When Ritika Verma relocated to Singapore with her husband three years ago, she settled for an apartment much smaller than she wanted. "Having lived in France, finding out how much landlords were asking for rent was quite a shock," she said.
Singapore was ranked the world's most expensive city for the second consecutive year by the Economist Intelligence Unit recently. Expats have voiced concerns about high living expenses, tightening foreign labor policies and daunting education costs for their children at international schools. But life might just be getting a little easier. Government data on Friday showed an index measuring rentals dropped to its lowest in January-to-March since the first quarter of 2011. The level of rents is expected to decline further as more housing projects are completed.
Prime residential areas, including the financial district and around the central Orchard Road shopping stretch, have seen the steepest drop in rentals. In the fourth quarter of 2014, the average monthly rent of high-end condominiums tracked by Savills Research and Consultancy fell 5.8 percent on year to S$4.57 ($3) per square foot.
Rents are easing in step with plateauing property values, particularly in the luxury segment, which had soared in recent years due to Singapore's popularity as an investment destination for wealthy Asians. The government has put in measures since 2009 to cool one of the world's most expensive real estate markets. Singaporeans have been largely shielded from the drama, as most of them own and live in so-called Housing and Development Board (HDB) flats built by the government.

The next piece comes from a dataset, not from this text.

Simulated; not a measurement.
{"material": "amorphous Si₆₁B₂₆Zr₁₃ oxide", "family": "silicate glasses and oxynitrides", "design": {"base": "Si", "second": "Zr", "second_percent": 13, "third": "B", "third_percent": 26, "fourth": null, "fourth_percent": 0, "nitrogen": 0}, "nominal_atomic_percent": {"B": 9.06, "O": 65.16, "Si": 21.25, "Zr": 4.53}, "method": "The learned potential PET-MAD-S 1.6 cooled 6 melts of about 100 atoms (starting temperature 4100 to 4500 K) at 110 to 120 K/ps, with its pressure corrected to DFT's, to 45% of their starting temperature, and then to 300 K in a few ps. r²SCAN+rVV10 then relaxed each glass's atoms and volume at 0 K. Springs kept the hot anions from pairing. So fast a quench leaves more disorder than a real glass has, and the composition may really crystallise or unmix. VASP then calculated the cells in r²SCAN+rVV10 at one k-point, without spin. A cell counts as relaxed if no force is over 0.15 eV/Å. A learned potential proposes how the ions follow a strain or a field, and directions in which it slides are pinned. That can leave one cell's modulus a fifth too high. The moduli are Voigt's averages, an upper bound. Neighbours are counted within 1.32 times the cation's usual distance to its three nearest anions, and their means are over the cations. The mean bond length averages each kind of bond's median. The formation energy is from the elements' crystals and molecules, whose runs had their own cutoff and k-meshes, with no correction. The electrons' responses are plain r²SCAN's. The spectrum is of independent electrons on a finer mesh, with the empty bands raised by HSE06's shift. Tauc's line is fitted where α is 30,000 to 200,000 per cm, and no gap is given where it ends well below the cells' lowest transitions. The index is at 633 nm, from ε∞ in a finite field, with that spectrum's dispersion.", "check_against_measurements": {"summary": "Against measurements on dense films and bulk glasses of oxides and oxynitrides, this method's mean error, and its root-mean-square error in a change, were: density 1% low and 5% (45 cases); Young's modulus 18% low and 21% (29 cases); index 1% high and 3% (34 cases); dielectric constant κ 3% low and 37% (76 cases); Tauc gap 13% low and 23% (31 cases, and 1 with no value). Over amorphous materials of all sorts, they were 1% high and 2% for 50 bond lengths, and 1% high and 13% for 53 coordination numbers. No formation energy or thermal conductivity was compared.", "properties": {"density": {"bar": "met", "least_change_taken_as_resolved": "12%"}, "Young's modulus": {"bar": "missed, with an error in a change of 21% (23% among films), against a bar of 11% and 64% for predicting no change", "least_change_taken_as_resolved": "26%"}, "refractive index": {"bar": "missed, with an error in a change of 4.1% among films, against a bar of 3.5% and 19% for predicting no change", "least_change_taken_as_resolved": "7%"}, "dielectric constant κ": {"bar": "missed, with an error in a change of 37% (45% among films), against a bar of 15% and 90% for predicting no change", "least_change_taken_as_resolved": "57%"}, "Tauc gap": {"bar": "missed, with an error in a change of 23%, against a bar of 9% and 39% for predicting no change", "least_change_taken_as_resolved": "26%"}, "mean bond length": {"bar": "missed, with an error in a change of 2.7% among films, against a bar of 2% and 22% for predicting no change", "least_change_taken_as_resolved": "4%"}, "mean coordination number": {"bar": "missed, with an error in a change of 13% (15% among films), against a bar of 10% and 69% for predicting no change", "least_change_taken_as_resolved": "17%"}}}, "density_g_per_cm3": {"mean": 2.479, "standard_error": 0.045, "cells": 6}, "youngs_modulus_gpa": {"mean": 51.713, "standard_error": 2.109, "cells": 6}, "refractive_index": {"mean": 1.549, "standard_error": 0.012, "cells": 4}, "static_dielectric_constant": {"mean": 4.801, "standard_error": 0.218, "cells": 4}, "tauc_gap_ev": {"mean": 6.38, "standard_error": 0.085, "cells": 4}, "mean_coordination": {"mean": 3.856, "standard_error": 0.034, "cells": 6}, "mean_bond_length_angstrom": {"mean": 1.635, "standard_error": 0.008, "cells": 6}, "formation_energy_ev_per_atom": {"mean": -2.928, "standard_error": 0.011, "cells": 6}, "reuss_lower_bound_on_youngs_modulus_gpa": 39.686, "neighbours": {"B": {"O": {"number": 2.963, "median_distance_angstrom": 1.365}}, "O": {"B": {"number": 0.411, "median_distance_angstrom": 1.365}, "Si": {"number": 1.306, "median_distance_angstrom": 1.621}, "Zr": {"number": 0.344, "median_distance_angstrom": 2.013}}, "Si": {"O": {"number": 4.0, "median_distance_angstrom": 1.621}}, "Zr": {"O": {"number": 4.963, "median_distance_angstrom": 2.013}}}, "spectrum": {"note": "Near and below the gap it includes the defect states that so fast a quench leaves.", "photon_energy_ev": [5.4, 5.9, 6.4, 6.9, 7.4, 7.9, 8.4, 8.9, 9.4], "epsilon_2": [0.0, 0.0, 0.019, 0.208, 0.68, 1.003, 0.981, 1.039, 1.162]}, "notes_on_the_results": {"remarks": ["HSE06's highest filled and lowest empty levels at Γ, which may be a defect's, lie 6.70, 5.94, 6.31, 6.28 eV apart in the cells. It puts the six levels on each side of the gap 1.24 eV further apart, on average, than r²SCAN does.", "Tauc's line is fitted to the cells' mean r²SCAN spectrum of independent electrons, raised by that much, where α is 30,000 to 200,000 cm⁻¹. α first reaches 10,000 cm⁻¹ at 6.60 eV and 100,000 cm⁻¹ at 7.25 eV.", "The cells' own indices are 1.512, 1.569, 1.553, 1.561, and those cells' mean density is 2.519 g/cm³."]}, "run_times": ["melt and quench on the learned potential PET-MAD-S 1.6 (with VASP's single points, to correct its pressure), 6 runs (98 to 103 atoms): 5,647 to 9,747 s each on 4 vCPUs (AMD EPYC).", "r²SCAN+rVV10 relaxation in VASP, 6 runs (98 to 103 atoms): 274 to 581 s each on 16 vCPUs (AMD EPYC, Intel Xeon).", "r²SCAN response to a field in VASP, 4 runs (98 to 103 atoms): 1,248 to 1,847 s each on 16 vCPUs (AMD EPYC, Intel Xeon).", "r²SCAN response to a field in VASP (again, by damped steps, as the Born charges had missed their sum rule) (103 atoms): 1,932 s on 16 vCPUs (AMD EPYC).", "r²SCAN+rVV10 force constants in VASP, 4 runs (98 to 103 atoms): 442 to 914 s each on 16 vCPUs (AMD EPYC, Intel Xeon).", "r²SCAN+rVV10 elastic constants in VASP, 6 runs (98 to 103 atoms): 762 to 1,129 s each on 16 vCPUs (AMD EPYC, Intel Xeon).", "HSE06 levels in VASP, 4 runs (98 to 103 atoms): 170 to 363 s each on 16 vCPUs (AMD EPYC, Intel Xeon).", "r²SCAN optical spectrum in VASP, 4 runs (98 to 103 atoms): 563 to 616 s each on 16 vCPUs (AMD EPYC, Intel Xeon)."]}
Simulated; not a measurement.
{"formula": "V2Co2GaSb", "space_group": "I-42d", "property": "relaxed structure and formation energy", "method": {"name": "r²SCAN", "program": "dft", "known_error": "On alloys and other crystals with few anions or none in our tests, it missed measured formation enthalpies by 0.05 eV per atom and volumes by 1.5% on average. Its competing phases and elements may have used one too. Put on one zero, their energies agreed within 0.13 meV per atom in nine of ten, but about one magnetic run in fifty ended in another state."}, "notes": ["A learned potential took the relaxation's first steps, and DFT finished it. No distortion of lower symmetry was looked for, except any that an order of spins or orbitals brings, so the crystal may be unstable against one.", "The values with spin–orbit coupling rest on a further run, with no atom moved. All the others leave it out.", "The hull is built from a list of measured and predicted phases of these elements, in the same method. Most of those were relaxed by a learned potential and then loosely by DFT, which in a few left the potential's cell as it was.", "In our tests the cohesive energies of 22 transition metals missed by 0.4 eV per atom on average, and a compound carries its elements' errors in proportion.", "Our list of phases has no other structure of this formula, so none was compared.", "r²SCAN puts the magnetic metals Cr, Fe and Co too low in energy beside many of their compounds, so one that has been made can seem unstable, most of all where that element is among its competing phases. In our tests, the formation energies of CoSb, Co₂P, Zr₂Co, HfCo₂, FeGe, FeSi and Cr₃Si lay about 0.1 to 0.2 eV per atom above measured ones, but those of Pt's alloys with Cr or Fe (CrPt₃, FePt, FePt₃ and Fe₃Pt) lay about as far below.", "In an intermetallic compound, boride, carbide or silicide of a transition metal, the gap in r²SCAN can be too wide as well as too narrow."], "structure": {"cell": {"a": 5.632, "c": 11.236}, "sites": [["V", "8c", 0, 0, 0.2418], ["Co", "8d", 0.2421, 0.25, 0.125], ["Ga", "4a", 0, 0, 0], ["Sb", "4b", 0, 0, 0.5]], "relaxed_in": "r²SCAN", "before_relaxation": {"source": "a calculated one from the Open Quantum Materials Database", "space_group": "I-42d", "cell": {"a": 5.666, "c": 11.301}, "sites": [["V", "8c", 0, 0, 0.2419], ["Co", "8d", 0.2413, 0.25, 0.125], ["Ga", "4a", 0, 0, 0], ["Sb", "4b", 0, 0, 0.5]]}}, "values": {"formation_energy_eV_per_atom": -0.222, "energy_above_hull_meV_per_atom": 82, "cohesive_energy_eV_per_atom": 4.25, "band_gap_eV": 0.75, "gap_is_direct": true, "least_direct_gap_eV": 0.75, "density_g_per_cm3": 7.66, "volume_Å3_per_atom": 14.85, "magnetic_order": "none", "formation_energy_with_spin_orbit_eV_per_atom": -0.221, "band_gap_with_spin_orbit_eV": 0.72, "least_direct_gap_with_spin_orbit_eV": 0.72, "dimensions_of_bonding": 3, "is_polar": false, "nearest_neighbours_Å": {"V–Co": 2.36, "Co–Ga": 2.41, "Co–Sb": 2.46}, "neighbours": {"V": "4 Co (2 at 2.36 and 2 at 2.52 Å), 3 Ga (1 at 2.72 and 2 at 2.82 Å) and 3 Sb (2 at 2.82 and 1 at 2.90 Å)", "Co": "4 V (2 at 2.36 and 2 at 2.52 Å), 2 Ga at 2.41 Å and 2 Sb at 2.46 Å", "Ga": "4 Co at 2.41 Å and 6 V (2 at 2.72 and 4 at 2.82 Å)", "Sb": "4 Co at 2.46 Å and 6 V (4 at 2.82 and 2 at 2.90 Å)"}, "shortest_distances_of_other_pairs_Å": {"V–V": 3.85, "Co–Co": 3.92, "Ga–Ga": 3.98, "Ga–Sb": 3.98, "Sb–Sb": 3.98}, "lowest_mixture_of_other_formulas": [{"formula": "Co2VGa", "space_group": "Fm-3m", "share_of_atoms": 0.667, "formation_energy_eV_per_atom": -0.318, "structure_is_from": "the Materials Project"}, {"formula": "VSb", "space_group": "Cmcm", "share_of_atoms": 0.333, "formation_energy_eV_per_atom": -0.275, "structure_is_from": "the Materials Project"}], "energy_above_that_mixture_meV_per_atom": 82}, "notes_on_the_results": {"notes": ["The formation energy is relative to bcc V, ferromagnetic fcc Co (lower in r²SCAN than its usual form), α-Ga and rhombohedral Sb.", "No moments survive from a start with parallel spins.", "The band gap is direct, at Γ."]}, "run_times": {"relaxation_and_ground_state": ["The learned potential PET-OMat, first guess at the structure, which DFT may not use (12 atoms): 8 s on 4 vCPUs (AMD EPYC).", "r²SCAN single point, 4 runs (12 atoms): from 10 s (75 k-points) to 31 s (75 k-points, spin-polarised) on 4 vCPUs (AMD EPYC), summing to 90 s.", "r²SCAN relaxation (12 atoms, 5×5×5 k-mesh, 6 steps): 21 s on 4 vCPUs (AMD EPYC).", "r²SCAN single point with band energies, 2 runs (12 atoms, 147 k-points): 19 s (bands at 3 k-points) and 31 s (bands at 70 k-points) on 4 vCPUs (AMD EPYC).", "r²SCAN+SOC single point with band energies (12 atoms, 75 k-points, bands at 8 k-points): 20 s on 16 vCPUs (AMD EPYC).", "Together these used 17 vCPU-minutes."]}}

As the outlook for the private homes market cools, vacancy rates for sold and unsold completed units in the segment is likely to hit 10 percent by end of next year from 7.2 percent in the first quarter, said Christine Li, director of research at Cushman & Wakefield in Singapore. That will give prospective and existing tenants more bargaining power over lease lengths and rents. "It's definitely a tenants' market," Li said.